What this exercise asks:
1. Decide whether each statement agrees with the financial notes. Reply yes or no to each and quote the words that settle it.
(a) The management fee is paid once a month.
(b) Some of the Company's officers are officers of the Adviser as well.
(c) Officers of the Adviser are paid by the Company for serving as its officers.
2. Use the financial notes to answer these questions, marking the answers the same way.
(a) What percentage of the Company's net assets is the annual management fee?
(b) What was the net asset value at the beginning of the period for the six months ended June 30, 1998?
(c) What figure is given for "Net Realized and Unrealized Gain on Investments" for the six months ended June 30, 1999?
3. List every number that the financial notes show in parentheses, in order of appearance.

::: Document text :::

3. INVESTMENT ADVISORY AGREEMENT

       The Company has entered into an investment advisory agreement (the
   "Advisory Agreement") with Brantley Capital Management, L.L.C. (the
   "Adviser") under which the Adviser is entitled to an annual management fee of
   2.85% of the Company's net assets, determined at the end of each calendar
   quarter, and payable quarterly in arrears throughout the term of the Advisory
   Agreement. For the six months ended June 30, 1999 the Adviser earned $698,017
   under the Advisory Agreement. Certain officers of the Company are also
   officers of the Adviser. No officer of the Adviser receives any compensation
   from the Company for serving as officer of the Company.

                                        7
<PAGE>   8
                          BRANTLEY CAPITAL CORPORATION

          NOTES TO THE FINANCIAL STATEMENTS (UNAUDITED) -- (CONTINUED)

4. FINANCIAL HIGHLIGHTS

<TABLE>
<CAPTION>
                                                                  SIX MONTHS    SIX MONTHS
                                                                    ENDED         ENDED
                                                                   JUNE 30,      JUNE 30,
                       FOR THE PERIODS ENDED                         1999          1998
                       ---------------------                      ----------    ----------
    <S>                                                           <C>           <C>
    Net Asset Value, Beginning of the Period....................    $13.11        $11.26
    Income from investment operations:
    Net (Loss) Income...........................................     (0.11)         0.01
    Net Realized and Unrealized Gain on Investments.............      0.02          0.46
                                                                    ------        ------
    Total from investment operations:...........................     (0.09)         0.47
                                                                    ------        ------
    Less Distributions:
    Dividends from net investment income........................        --        (0.01)

::: Given data :::

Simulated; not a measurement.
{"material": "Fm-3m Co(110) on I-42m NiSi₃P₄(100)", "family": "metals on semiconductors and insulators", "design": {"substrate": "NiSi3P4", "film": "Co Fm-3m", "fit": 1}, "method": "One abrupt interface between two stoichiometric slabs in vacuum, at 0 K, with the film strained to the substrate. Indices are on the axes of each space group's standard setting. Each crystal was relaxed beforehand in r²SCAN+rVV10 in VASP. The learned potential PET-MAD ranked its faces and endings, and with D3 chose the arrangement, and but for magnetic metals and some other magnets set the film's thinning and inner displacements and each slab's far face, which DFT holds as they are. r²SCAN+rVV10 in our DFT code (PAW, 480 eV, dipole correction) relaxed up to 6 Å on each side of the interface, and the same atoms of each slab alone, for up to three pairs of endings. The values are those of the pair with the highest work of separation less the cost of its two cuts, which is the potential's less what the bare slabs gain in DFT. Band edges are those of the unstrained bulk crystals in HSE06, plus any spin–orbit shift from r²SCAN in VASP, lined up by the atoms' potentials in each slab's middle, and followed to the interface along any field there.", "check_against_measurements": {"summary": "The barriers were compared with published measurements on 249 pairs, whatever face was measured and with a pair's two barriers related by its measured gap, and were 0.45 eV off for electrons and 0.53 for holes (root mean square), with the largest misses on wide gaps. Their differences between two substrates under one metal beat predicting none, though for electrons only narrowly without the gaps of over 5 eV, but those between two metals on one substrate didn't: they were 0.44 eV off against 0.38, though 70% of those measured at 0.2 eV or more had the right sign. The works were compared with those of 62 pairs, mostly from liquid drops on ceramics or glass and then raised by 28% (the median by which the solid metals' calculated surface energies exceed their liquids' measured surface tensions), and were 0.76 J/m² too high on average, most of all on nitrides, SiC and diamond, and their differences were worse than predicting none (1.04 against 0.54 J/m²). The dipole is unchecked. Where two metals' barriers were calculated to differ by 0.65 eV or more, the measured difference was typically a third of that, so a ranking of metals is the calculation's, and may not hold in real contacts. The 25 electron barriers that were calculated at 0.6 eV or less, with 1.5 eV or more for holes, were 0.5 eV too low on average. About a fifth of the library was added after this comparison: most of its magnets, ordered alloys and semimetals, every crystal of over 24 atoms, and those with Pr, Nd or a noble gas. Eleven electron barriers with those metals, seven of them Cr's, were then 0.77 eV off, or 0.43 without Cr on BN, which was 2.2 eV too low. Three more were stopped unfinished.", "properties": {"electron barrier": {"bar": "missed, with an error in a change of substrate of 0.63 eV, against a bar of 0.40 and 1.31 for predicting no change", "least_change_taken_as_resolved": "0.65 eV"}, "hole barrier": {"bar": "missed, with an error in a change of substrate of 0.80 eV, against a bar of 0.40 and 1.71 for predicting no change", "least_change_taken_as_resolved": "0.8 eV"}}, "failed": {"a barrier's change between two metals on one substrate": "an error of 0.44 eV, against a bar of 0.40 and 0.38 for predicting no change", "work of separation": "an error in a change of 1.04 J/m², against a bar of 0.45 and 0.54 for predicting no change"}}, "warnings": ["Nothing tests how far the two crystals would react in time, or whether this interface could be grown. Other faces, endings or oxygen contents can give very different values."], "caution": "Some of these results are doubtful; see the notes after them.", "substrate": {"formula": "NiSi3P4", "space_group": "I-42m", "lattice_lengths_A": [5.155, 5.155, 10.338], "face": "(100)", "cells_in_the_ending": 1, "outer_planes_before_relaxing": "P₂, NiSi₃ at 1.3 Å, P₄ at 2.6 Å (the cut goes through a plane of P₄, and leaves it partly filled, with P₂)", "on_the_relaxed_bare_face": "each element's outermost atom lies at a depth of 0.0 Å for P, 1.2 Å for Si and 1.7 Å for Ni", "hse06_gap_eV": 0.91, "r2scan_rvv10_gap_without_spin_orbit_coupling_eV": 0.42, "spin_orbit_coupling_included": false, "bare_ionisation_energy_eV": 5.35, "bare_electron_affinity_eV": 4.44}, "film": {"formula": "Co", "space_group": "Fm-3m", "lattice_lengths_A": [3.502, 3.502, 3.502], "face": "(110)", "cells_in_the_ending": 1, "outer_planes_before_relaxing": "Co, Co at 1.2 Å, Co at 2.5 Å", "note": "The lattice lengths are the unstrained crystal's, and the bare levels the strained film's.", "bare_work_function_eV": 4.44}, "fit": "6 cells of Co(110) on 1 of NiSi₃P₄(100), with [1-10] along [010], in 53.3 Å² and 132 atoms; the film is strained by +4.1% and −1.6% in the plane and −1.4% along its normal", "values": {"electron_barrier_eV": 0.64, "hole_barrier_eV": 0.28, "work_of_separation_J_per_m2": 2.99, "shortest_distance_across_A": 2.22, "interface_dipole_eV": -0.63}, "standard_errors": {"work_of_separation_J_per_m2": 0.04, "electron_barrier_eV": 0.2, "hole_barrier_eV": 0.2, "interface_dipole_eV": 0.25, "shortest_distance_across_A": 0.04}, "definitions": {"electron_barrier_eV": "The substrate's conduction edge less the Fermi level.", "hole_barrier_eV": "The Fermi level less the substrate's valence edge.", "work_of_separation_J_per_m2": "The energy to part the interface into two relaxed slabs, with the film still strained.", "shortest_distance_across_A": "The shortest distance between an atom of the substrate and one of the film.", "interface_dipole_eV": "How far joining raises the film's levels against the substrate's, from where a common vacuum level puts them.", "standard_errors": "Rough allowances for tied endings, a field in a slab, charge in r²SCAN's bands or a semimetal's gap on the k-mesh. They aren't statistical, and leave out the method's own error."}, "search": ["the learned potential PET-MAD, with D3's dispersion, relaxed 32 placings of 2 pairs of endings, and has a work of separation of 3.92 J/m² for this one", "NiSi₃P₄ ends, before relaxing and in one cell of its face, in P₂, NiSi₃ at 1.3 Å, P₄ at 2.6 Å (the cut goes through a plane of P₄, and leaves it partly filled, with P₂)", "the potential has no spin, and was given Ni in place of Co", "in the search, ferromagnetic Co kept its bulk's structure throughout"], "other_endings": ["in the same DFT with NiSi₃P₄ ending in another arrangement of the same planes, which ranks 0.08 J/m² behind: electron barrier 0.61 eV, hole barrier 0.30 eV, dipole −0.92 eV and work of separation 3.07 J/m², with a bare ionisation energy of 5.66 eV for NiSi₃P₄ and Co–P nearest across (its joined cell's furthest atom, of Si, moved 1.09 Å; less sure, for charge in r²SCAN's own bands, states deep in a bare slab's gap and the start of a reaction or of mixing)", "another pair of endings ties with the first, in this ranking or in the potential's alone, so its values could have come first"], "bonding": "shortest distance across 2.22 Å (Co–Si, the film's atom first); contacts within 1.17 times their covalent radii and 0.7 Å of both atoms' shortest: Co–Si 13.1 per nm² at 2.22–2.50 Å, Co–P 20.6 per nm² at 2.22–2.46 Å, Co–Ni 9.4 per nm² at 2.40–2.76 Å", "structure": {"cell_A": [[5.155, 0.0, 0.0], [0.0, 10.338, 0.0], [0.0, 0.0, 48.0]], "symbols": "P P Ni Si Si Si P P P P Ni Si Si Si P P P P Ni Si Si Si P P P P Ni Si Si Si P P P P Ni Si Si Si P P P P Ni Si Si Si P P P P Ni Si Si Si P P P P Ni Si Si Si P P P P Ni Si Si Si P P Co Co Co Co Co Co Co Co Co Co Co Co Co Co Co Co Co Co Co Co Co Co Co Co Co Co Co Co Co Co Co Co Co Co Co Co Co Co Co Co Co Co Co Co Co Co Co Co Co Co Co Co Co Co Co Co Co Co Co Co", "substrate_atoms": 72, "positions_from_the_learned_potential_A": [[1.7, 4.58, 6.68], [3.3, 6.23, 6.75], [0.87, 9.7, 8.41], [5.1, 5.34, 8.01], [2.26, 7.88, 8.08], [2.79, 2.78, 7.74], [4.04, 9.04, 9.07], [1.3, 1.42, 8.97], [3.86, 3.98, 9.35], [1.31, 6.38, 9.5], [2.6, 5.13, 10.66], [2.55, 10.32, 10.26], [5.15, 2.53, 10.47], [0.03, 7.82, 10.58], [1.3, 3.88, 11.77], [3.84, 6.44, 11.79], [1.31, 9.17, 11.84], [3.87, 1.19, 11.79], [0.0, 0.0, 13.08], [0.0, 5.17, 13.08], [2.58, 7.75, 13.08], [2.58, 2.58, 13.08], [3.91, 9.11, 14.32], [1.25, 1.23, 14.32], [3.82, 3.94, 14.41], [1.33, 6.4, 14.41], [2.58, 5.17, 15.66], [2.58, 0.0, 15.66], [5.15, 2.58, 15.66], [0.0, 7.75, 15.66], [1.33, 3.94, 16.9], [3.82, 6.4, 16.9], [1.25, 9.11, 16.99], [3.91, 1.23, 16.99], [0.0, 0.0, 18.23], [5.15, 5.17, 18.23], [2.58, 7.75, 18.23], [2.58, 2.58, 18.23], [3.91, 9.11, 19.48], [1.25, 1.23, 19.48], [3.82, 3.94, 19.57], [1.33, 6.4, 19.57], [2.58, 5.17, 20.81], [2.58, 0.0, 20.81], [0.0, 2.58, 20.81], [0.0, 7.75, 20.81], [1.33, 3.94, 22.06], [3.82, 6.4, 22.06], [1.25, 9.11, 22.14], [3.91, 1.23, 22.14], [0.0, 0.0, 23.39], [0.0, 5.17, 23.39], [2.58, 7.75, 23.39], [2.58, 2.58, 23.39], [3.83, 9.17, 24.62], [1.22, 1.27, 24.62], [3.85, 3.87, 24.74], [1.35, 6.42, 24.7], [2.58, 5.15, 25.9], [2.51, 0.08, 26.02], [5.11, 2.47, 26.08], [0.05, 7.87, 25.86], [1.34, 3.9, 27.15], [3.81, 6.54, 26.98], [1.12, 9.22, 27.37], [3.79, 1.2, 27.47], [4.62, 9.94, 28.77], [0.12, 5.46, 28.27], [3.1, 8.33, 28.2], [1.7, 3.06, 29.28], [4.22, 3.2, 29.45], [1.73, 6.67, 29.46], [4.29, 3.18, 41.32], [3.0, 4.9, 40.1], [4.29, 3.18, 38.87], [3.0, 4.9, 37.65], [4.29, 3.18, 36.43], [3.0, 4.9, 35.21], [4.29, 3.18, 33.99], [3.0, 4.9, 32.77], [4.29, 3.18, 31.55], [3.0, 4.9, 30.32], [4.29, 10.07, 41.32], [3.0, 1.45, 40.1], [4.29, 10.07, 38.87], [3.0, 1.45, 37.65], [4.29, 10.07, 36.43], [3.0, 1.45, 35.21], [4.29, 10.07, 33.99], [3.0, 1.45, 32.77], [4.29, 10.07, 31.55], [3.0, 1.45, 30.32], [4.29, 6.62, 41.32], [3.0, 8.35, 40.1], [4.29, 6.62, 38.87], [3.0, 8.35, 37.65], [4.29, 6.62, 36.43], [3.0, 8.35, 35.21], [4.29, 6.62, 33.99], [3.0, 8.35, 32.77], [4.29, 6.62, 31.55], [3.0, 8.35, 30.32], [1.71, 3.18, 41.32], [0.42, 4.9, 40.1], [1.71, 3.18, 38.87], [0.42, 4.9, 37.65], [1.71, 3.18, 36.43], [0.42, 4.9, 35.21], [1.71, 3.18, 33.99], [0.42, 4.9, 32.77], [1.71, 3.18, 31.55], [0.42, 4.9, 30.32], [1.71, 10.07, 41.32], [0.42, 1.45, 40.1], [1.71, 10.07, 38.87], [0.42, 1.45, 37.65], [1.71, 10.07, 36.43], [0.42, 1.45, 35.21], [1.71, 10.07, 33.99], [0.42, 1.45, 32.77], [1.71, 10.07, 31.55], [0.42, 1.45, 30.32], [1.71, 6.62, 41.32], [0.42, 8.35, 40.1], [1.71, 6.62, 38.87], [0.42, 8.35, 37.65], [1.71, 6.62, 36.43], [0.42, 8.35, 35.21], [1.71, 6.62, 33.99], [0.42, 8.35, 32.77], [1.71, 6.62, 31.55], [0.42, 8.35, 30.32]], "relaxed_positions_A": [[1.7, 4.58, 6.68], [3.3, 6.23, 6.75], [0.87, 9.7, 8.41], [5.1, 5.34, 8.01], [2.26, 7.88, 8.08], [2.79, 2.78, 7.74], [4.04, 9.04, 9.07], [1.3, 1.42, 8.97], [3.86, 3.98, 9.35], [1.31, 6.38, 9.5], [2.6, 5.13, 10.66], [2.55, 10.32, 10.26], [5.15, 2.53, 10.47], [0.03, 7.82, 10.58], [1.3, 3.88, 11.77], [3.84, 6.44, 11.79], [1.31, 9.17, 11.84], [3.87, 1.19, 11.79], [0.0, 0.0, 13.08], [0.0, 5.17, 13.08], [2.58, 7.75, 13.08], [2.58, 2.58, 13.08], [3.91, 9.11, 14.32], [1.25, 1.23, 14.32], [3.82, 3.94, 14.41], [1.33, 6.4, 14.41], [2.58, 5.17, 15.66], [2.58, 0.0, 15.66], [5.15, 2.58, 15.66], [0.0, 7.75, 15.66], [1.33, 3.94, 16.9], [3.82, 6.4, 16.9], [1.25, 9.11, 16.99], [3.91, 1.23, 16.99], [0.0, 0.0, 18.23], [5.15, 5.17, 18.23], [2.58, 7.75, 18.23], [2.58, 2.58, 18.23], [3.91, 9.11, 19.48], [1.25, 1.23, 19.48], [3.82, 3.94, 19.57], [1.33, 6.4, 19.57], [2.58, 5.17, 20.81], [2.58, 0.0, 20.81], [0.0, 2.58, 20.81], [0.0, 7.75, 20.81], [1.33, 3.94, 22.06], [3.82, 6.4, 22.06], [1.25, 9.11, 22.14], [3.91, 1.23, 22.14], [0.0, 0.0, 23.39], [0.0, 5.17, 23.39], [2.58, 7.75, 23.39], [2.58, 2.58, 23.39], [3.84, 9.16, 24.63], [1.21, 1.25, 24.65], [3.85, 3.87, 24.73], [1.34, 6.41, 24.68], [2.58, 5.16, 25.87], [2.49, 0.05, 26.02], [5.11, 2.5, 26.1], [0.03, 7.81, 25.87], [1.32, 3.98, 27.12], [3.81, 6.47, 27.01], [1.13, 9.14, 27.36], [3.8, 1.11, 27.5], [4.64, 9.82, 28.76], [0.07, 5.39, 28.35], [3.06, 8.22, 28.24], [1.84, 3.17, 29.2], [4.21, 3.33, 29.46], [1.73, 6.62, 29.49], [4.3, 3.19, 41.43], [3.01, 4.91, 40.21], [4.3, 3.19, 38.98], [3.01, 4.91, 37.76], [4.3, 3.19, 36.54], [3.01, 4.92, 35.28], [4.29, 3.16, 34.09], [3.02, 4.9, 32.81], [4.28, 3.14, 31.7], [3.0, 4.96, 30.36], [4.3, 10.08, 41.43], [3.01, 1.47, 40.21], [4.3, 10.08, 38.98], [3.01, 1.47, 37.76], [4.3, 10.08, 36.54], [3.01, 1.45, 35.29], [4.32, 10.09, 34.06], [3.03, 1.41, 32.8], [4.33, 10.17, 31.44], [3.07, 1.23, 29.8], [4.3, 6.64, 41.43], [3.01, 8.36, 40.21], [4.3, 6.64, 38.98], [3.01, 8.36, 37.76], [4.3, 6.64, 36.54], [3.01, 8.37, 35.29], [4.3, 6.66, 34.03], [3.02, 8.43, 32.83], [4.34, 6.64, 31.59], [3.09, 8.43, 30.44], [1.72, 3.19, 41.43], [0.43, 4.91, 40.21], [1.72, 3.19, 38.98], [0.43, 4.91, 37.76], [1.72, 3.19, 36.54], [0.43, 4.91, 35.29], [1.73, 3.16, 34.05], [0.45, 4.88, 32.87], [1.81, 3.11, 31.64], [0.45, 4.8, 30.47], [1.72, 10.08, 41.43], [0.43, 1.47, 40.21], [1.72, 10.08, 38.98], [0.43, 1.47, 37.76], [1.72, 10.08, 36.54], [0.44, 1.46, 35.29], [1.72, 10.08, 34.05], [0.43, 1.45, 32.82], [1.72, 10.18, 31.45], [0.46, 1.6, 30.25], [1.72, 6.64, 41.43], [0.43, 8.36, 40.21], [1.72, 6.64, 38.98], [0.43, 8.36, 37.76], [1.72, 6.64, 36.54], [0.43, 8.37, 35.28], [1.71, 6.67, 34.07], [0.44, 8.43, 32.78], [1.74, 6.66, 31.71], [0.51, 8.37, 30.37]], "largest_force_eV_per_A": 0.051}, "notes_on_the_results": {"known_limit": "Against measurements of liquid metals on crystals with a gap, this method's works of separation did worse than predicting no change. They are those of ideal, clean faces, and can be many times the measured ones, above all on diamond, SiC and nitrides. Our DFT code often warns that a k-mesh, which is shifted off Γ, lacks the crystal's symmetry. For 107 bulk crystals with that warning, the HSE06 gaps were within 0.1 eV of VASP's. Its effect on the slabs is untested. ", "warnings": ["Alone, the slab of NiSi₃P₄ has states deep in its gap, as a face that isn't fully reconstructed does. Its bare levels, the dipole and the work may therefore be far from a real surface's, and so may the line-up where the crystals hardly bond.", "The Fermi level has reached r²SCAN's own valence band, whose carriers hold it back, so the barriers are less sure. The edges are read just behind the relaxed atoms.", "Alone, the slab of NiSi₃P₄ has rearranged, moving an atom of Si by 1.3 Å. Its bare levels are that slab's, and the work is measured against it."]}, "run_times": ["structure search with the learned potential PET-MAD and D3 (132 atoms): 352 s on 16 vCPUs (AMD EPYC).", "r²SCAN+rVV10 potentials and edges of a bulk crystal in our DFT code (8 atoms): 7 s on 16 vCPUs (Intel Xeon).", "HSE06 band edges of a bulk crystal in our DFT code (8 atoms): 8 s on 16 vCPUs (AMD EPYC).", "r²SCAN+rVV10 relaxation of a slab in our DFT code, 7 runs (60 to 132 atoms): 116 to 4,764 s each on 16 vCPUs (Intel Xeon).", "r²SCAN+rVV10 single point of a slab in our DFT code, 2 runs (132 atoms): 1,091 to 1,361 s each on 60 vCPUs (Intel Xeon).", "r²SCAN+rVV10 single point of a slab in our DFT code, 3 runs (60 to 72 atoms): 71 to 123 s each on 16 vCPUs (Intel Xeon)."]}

:::

Solutions to each task:
1.
(a) No: "payable quarterly in arrears"
(b) Yes: "Certain officers of the Company are also officers of the Adviser."
(c) No: "No officer of the Adviser receives any compensation from the Company for serving as officer of the Company."

2.
(a) 2.85%
(b) $11.26
(c) 0.02

3.
(0.11)
(0.09)
(0.01)